(Text provided):
Hybrid Speculative Decoding

This prototype demonstrates speculative decoding across heterogeneous hardware:

DGX/Server (verifier): Higher-precision model (Q8_0) for verification
Mac M3 Ultra (drafter): Lower-precision model (Q4_K_M) for fast draft generation

Why This Approach?

Alternative approach (prefill/decode split): Some implementations split inference by having DGX do prefill and Mac do decode, streaming the KV cache between them. This requires:

❌ 10GbE network (expensive)
❌ Streaming 500MB-2GB KV cache per request
❌ Complex KV serialization/deserialization
❌ DGX sits idle during decode phase
✅ 4x mentioned speedup (However, this will be limited to the Mac's bottleneck)

Here is a diagram of this "split-pipe" architecture...

(Your objective):
Answer from the text on hybrid speculative decoding:
1. Which precision does the verifier model use?
2. On what hardware does the drafter run?
3. What kind of network does the prefill/decode split approach require?

(Recorded information):
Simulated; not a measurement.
{"formula": "MgCoRh2C", "space_group": "P4/mmm", "property": "magnetic ground state among collinear orders", "method": {"name": "r²SCAN", "program": "dft", "known_error": "On metals of V to Ni other than oxides and halides in our tests, it told rightly whether a magnet has a net moment or is an antiferromagnet in 82 of 96, made strong magnets' net moments 14% too large on average, and gave moments to 13 of 22 that have no magnetic order. Its competing phases and elements may have used any of our builds. Put on one zero, their energies agreed within 0.13 meV per atom in nine of ten, but about one magnetic run in fifty ended in another state."}, "notes": ["The moments are spins alone, and a site's is that within a sphere whose radius is about 0.4 of its atom's shortest bond.", "r²SCAN puts the magnetic metals Cr, Fe and Co too low in energy beside many of their compounds, so one that has been made can seem unstable, most of all where that element is among its competing phases.", "Plain r²SCAN's moments in the antiferromagnetic metals that we tested were about right where the measured ones are large, but 1 to 2 μB too high where those are about 2 μB or less. Plain r²SCAN also gives moments, small or large, to many metals that have no magnetic order."], "caution": "Some of these results are doubtful; see the notes after them.", "values": {"magnetic_order": "antiferromagnetic", "kind_of_order_is_decided_in_this_method": true, "net_moment_μB_per_formula_unit": 0.0, "site_moments_μB": {"Co": [1.34, -1.34], "Rh": [0.13, -0.13, 0.0], "C": [0.04, -0.04]}, "list_of_orders": [{"order": "the ground state's order (spins opposed in none of the Co–Co pairs at 3.78 Å and half at 4.04 Å)", "energy_meV_per_magnetic_atom": -28}, {"order": "spins opposed in none of the Co–Co pairs at 3.78 Å and all at 4.04 Å", "energy_meV_per_magnetic_atom": -15.5}, {"order": "spins opposed in all of the Co–Co pairs at 3.78 Å and half at 4.04 Å", "energy_meV_per_magnetic_atom": -14.7}, {"order": "parallel spins", "energy_meV_per_magnetic_atom": 0}]}, "structure": {"cell": {"a": 4.043, "c": 3.796}, "sites": [["Mg", "1a", 0, 0, 0], ["Co", "1c", 0.5, 0.5, 0], ["Rh", "2e", 0, 0.5, 0.5], ["C", "1d", 0.5, 0.5, 0.5]], "relaxed_in": "r²SCAN", "starting_structure": "a calculated one from the Alexandria database"}, "ground_state": {"method": "r²SCAN", "program": "dft", "energy_above_hull_meV_per_atom": 38}, "notes_on_the_results": {"notes": ["By their coarse meshes of k-points, the list's energies can be several meV off.", "Spins are parallel out to 3.80 Å, and opposed in half of the Co–Co pairs at 4.04 Å and in half at 5.55 Å. The spins form alternating (100) layers, 4.0 Å apart.", "This is the lowest state found from seven collinear starts. The list's distances and energies, per Co, are from rougher runs with fewer k-points, on the structure relaxed from parallel spins. With the two compared states relaxed and with the full k-points, this state lies 30 meV per Co below parallel spins. The list leaves out further states, from +37 up."]}}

(Worked solution):
1. Q8_0
2. Mac M3 Ultra
3. A 10GbE network